Why Can’t The Habs Score? And What About Duchene?

First off, I am not a Habs fan or hater for that matter. I am simply on the outside looking in. This team is in a bad spot right now, a very very bad spot.

Three years ago they had a Vezina quality goalie and Norris capable d-man. In the modern NHL, these things are two of the hardest to find and impossible to acquire by any other means other then the entry draft.

With those two, young, building blocks, this team should have been positioned to be perennial NHL finals participants. Now, without diving into the ”should they have/shouldn’t they have” conversation on Weber and Subban. They are still in a very similar situation today with a healthy Carey Price and veteran stud defenseman in Shea Weber.

So why aren’t they winning? This is not earth shattering news of course, the Habs can’t score. While GM Marc Bergevin in his first few years tinkered with the line up by trading for the likes of a past prime Thomas Vanek on a rental and signing low risk medium reward players such as Alexander Semin. After such experiments prove futile, the GM understood he needed to make more impactful moves to get the puck over the goal line more frequently. Cue the controversial signing of Alexander Radulov. While many said the dollar value paid to Radulov was a lot for a player who needed to prove himself all over again at the NHL level, Habs faithful took solace in the fact that it was only a 1 year deal. This was a fatal mistake on behalf of the Habs. The problem being, if the Habs bet correctly and the Radulov signing paid dividends in the back of the oppositions net, Radulov would then be free the following year to sign with whomever of the other 29 goal hungry teams were willing to court the Russian sniper.

Well, as we know, the Habs bet correctly. Radulov meshed well with his team and brought a style of play to the ice which I believe also fueled some of the previously under producing members of his team. However, as we just stated in the contract discussion, this laid out the departure of Radulov for “Greener” pastures.

Did Bergevin feel a bad bet on Radulov would put him on the hot seat? Did Bergevin not fully trust the opinions of his scouts and/or front office staff? That is something we will never know, but the 1-year deal proved pointless toward the goal of having a perennially successful team.

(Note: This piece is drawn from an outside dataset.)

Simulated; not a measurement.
{"formula": "Bi6Ti3RuO18", "space_group": "P1", "property": "surface energy and work function", "of": {"face": "(1 0 -1)", "terminations": ["O, with Bi at 0.09 Å beneath it as cut", "O, with Bi at 0.20 Å beneath it as cut"]}, "method": {"name": "r²SCAN on a slab", "program": "dft", "known_error": "In our r²SCAN tests on four faces of Fe and Ni, work functions were 0.25 to 1.0 eV too low, and Fe's mean surface energy matched measurement; other magnets' are untested."}, "notes": ["The slab was started in the crystal's magnetic order, and no other was tried at the face.", "The surface stress is rough: in our test on one face of a metal, it went from 0.8 to 1.9 N/m with the mesh and the thickness.", "The moments are sizes, for each element's outermost atoms, however deep those lie. Each is within a sphere whose radius is about 0.4 of its atom's shortest bond, so a change in that bond at the face changes the value by that alone.", "The slab's two sides differ, so its energy and stress are their means, and any pair of numbers is in the order of the terminations.", "The slab is bare and stoichiometric. A learned potential (PET-OMat) chose its cut and starting positions, from which r²SCAN relaxed it, with its middle held. A reconstruction may have been missed, and no other thickness was tried.", "The values leave out spin–orbit coupling.", "The remaining notes are on the crystal's structure and ground state.", "Without a U, r²SCAN can turn an insulating oxide or halide with moments into a metal.", "The magnetic orders were compared without spin–orbit coupling, which is strong on Ru, and can change which is lowest.", "r²SCAN can give a metal moments that are too large, or that the real one lacks, and can choose the wrong order."], "caution": "Some of these results are doubtful; see the notes after them.", "values": {"mean_surface_energy_J_per_m2": 0.88, "work_function_eV": [5.61, 6.46], "mean_tensile_surface_stress_averaged_over_directions_N_per_m": -0.4, "outer_atoms_move_out_from_slab_middle_A": [{"O": -0.01}, {"O": -0.2}], "moment_within_spheres_of_topmost_atoms_μB": [{"Ru": 0.75}, {"Ru": 1.09}], "their_moment_within_spheres_in_the_crystal_μB": [{"Ru": 1.01}, {"Ru": 1.01}]}, "structure": {"cell": {"a": 5.343, "b": 5.392, "c": 12.88, "alpha": 89.89, "beta": 101.98, "gamma": 90.22}, "sites": [["Bi", "1a", 0, 0, 0], ["Bi", "1a", 0.0694, 0.4859, 0.2073], ["Bi", "1a", 0.2818, 0.4958, 0.6076], ["Bi", "1a", 0.4685, 0.5082, 0.0013], ["Bi", "1a", 0.6073, 0.9983, 0.2054], ["Bi", "1a", 0.7747, 0.0061, 0.6096], ["Ti", "1a", 0.1963, 0.0403, 0.4223], ["Ti", "1a", 0.3633, 0.0483, 0.7762], ["Ti", "1a", 0.868, 0.5512, 0.7774], ["Ru", "1a", 0.6903, 0.5562, 0.4262], ["O", "1a", 0.0459, 0.0834, 0.2821], ["O", "1a", 0.0603, 0.2828, 0.7279], ["O", "1a", 0.1221, 0.7813, 0.7272], ["O", "1a", 0.2744, 0.2668, 0.1001], ["O", "1a", 0.2884, 0.7663, 0.0989], ["O", "1a", 0.3452, 0.0927, 0.5829], ["O", "1a", 0.3855, 0.044, 0.9131], ["O", "1a", 0.3937, 0.3728, 0.4111], ["O", "1a", 0.4822, 0.8611, 0.4094], ["O", "1a", 0.5563, 0.3621, 0.7569], ["O", "1a", 0.6572, 0.8622, 0.7578], ["O", "1a", 0.6908, 0.5903, 0.583], ["O", "1a", 0.69, 0.5585, 0.2824], ["O", "1a", 0.7729, 0.2703, 0.0999], ["O", "1a", 0.7873, 0.7678, 0.1009], ["O", "1a", 0.9176, 0.2953, 0.463], ["O", "1a", 0.9903, 0.7827, 0.4567], ["O", "1a", 0.9795, 0.5517, 0.9142]], "relaxed_in": "r²SCAN", "starting_structure": "a guess, made by putting other elements into another crystal's structure, and relaxing or resizing it with learned potentials", "slab": {"atoms": 56, "thickness_A": 10.5, "surface_cell": {"a": 5.39, "b": 12.88, "gamma": 90.0}}}, "ground_state": {"method": "r²SCAN", "program": "dft", "energy_above_hull_meV_per_atom": 6, "magnetic_order": "ferromagnetic", "kind_of_order_is_decided_in_this_method": false}, "notes_on_the_results": {"notes": ["Relaxing forms new Ti–O bonds of 1.78 Å in place of severed ones.", "It moves O atoms by up to 1.2 Å, so the values are of a face that has rearranged, and may no longer end as it was cut.", "The cut breaks 10.1 Bi–O (2.26 to 2.50 Å) and 5.8 Ti–O (1.85 to 2.10 Å) bonds per nm², besides 2.9 Bi–O (2.80 to 2.89 Å) contacts, for the two new faces together.", "Another cut of this face gives 0.84 J/m², as the mean of its two sides.", "The remaining notes are on the crystal's structure and ground state.", "The magnetic order is undecided, since the lowest states are too close to rank with confidence.", "The ground state's Fermi level lies about 1.4 eV below a gap of about 1.0 eV, with 4 holes between them for every 28 atoms."]}, "run_times": {"this_property": ["The learned potential PET-OMat, first guess at the structure, which DFT may not use (28 atoms): 10 s on 4 vCPUs (Intel Xeon).", "The learned potential PET-OMat, screening and relaxations of candidate slabs, 4 runs: from 84 s (at most 96 atoms, 1 face) to 8.3 min (at most 96 atoms, 13 faces) on 16 vCPUs, summing to 17 min.", "r²SCAN relaxation in a fixed cell, 6 runs (56 atoms, spin-polarised, cell with vacuum): from 3.0 min (21 k-points, 9 steps) to 16 min (21 k-points, 15 steps) on 16 vCPUs, summing to 52 min.", "r²SCAN single point, 6 runs (spin-polarised): from 4.1 min (56 atoms, 66 k-points, cell with vacuum) to 11 min (56 atoms, 55 k-points, cell with vacuum) on 16 vCPUs, summing to 45 min.", "r²SCAN single point (56 atoms, 396 k-points, spin-polarised): 10 min on 32 vCPUs (Intel Xeon).", "r²SCAN single point with band energies, 3 runs (56 atoms, bands at 22 k-points, spin-polarised, cell with vacuum): from 7.2 min (66 k-points) to 9.2 min (55 k-points) on 16 vCPUs (Intel Xeon), summing to 25 min.", "Together these used 43 vCPU-hours.", "These runs were for 4 cuts of its faces together."]}}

From here the GM learned something else, “If I’m going to bet on skill I need to bet long term”. Cue then, the biggest trade for the 2017-2018 offseason. A trade which would bring a budding French Canadian superstar to Montreal. Defensive prospect Mikhail Sergachev was of course sent to Tampa Bay for Jonathan Drouin on June 15th 2017, in what many Habs fans felt was a move which could help them turn a corner. Days later Drouin was inked to a lucrative 6 year, $33 million extension which still left room for management to maneuver under the cap.

So here we are present day. By all accounts it appears the reason the Habs can’t score doesn’t necessarily lay completely on the players themselves or the coaches, after all the Habs made a bench boss change, which hasn’t produced any more offence then his predecessor. It appears the reason the Habs can’t score is because the team itself is suffering under a GM who is learning from his mistakes as he goes forward.

I do believe Marc Bergevin is an intelligent and capable GM. I do believe the Canadians will be a stronger team with Drouin in the fold. However, as their division rivals in Ontario proved for decades, a successful team cannot be built around 1 star (ie. Sundin or Kessel), organization depth is the only thing that can render consistent results in todays game.

So where does Marc go from here? Your guess is as good as mine, but you have to think the GM is shopping hard for options up front. Another problem the Habs have to overcome in this endeavor, which is no fault of the GM, is their lack of depth in the minors. This is of course the product of a mediocre team finishing just high enough in the standings to miss out on drafting the higher end talent at each years entry draft. I have followed the Laval Rocket, formally the St. John’s Ice Caps quite religiously for some years and I can tell you first hand, Bergevin does not have a lot of viable cards to play in any deal.

Rumors have swirled around some sort Matt Duchene/Alex Galchenyuk trade now for weeks. If there is anyway to make this happen, where Drouin could be moved to a more suited position on the wing, flanking a superstar like Duchene as he did as a junior player for the Halifax Mooseheads with Nathan Mackinnon, the Habs could very well begin to turn that corner as a legitimate NHL offensive threat.

Until then, or something similar, we can only hope that Price continues to keep games close while his GM continues to learn how to rebuild a team that was broken when he inherited it.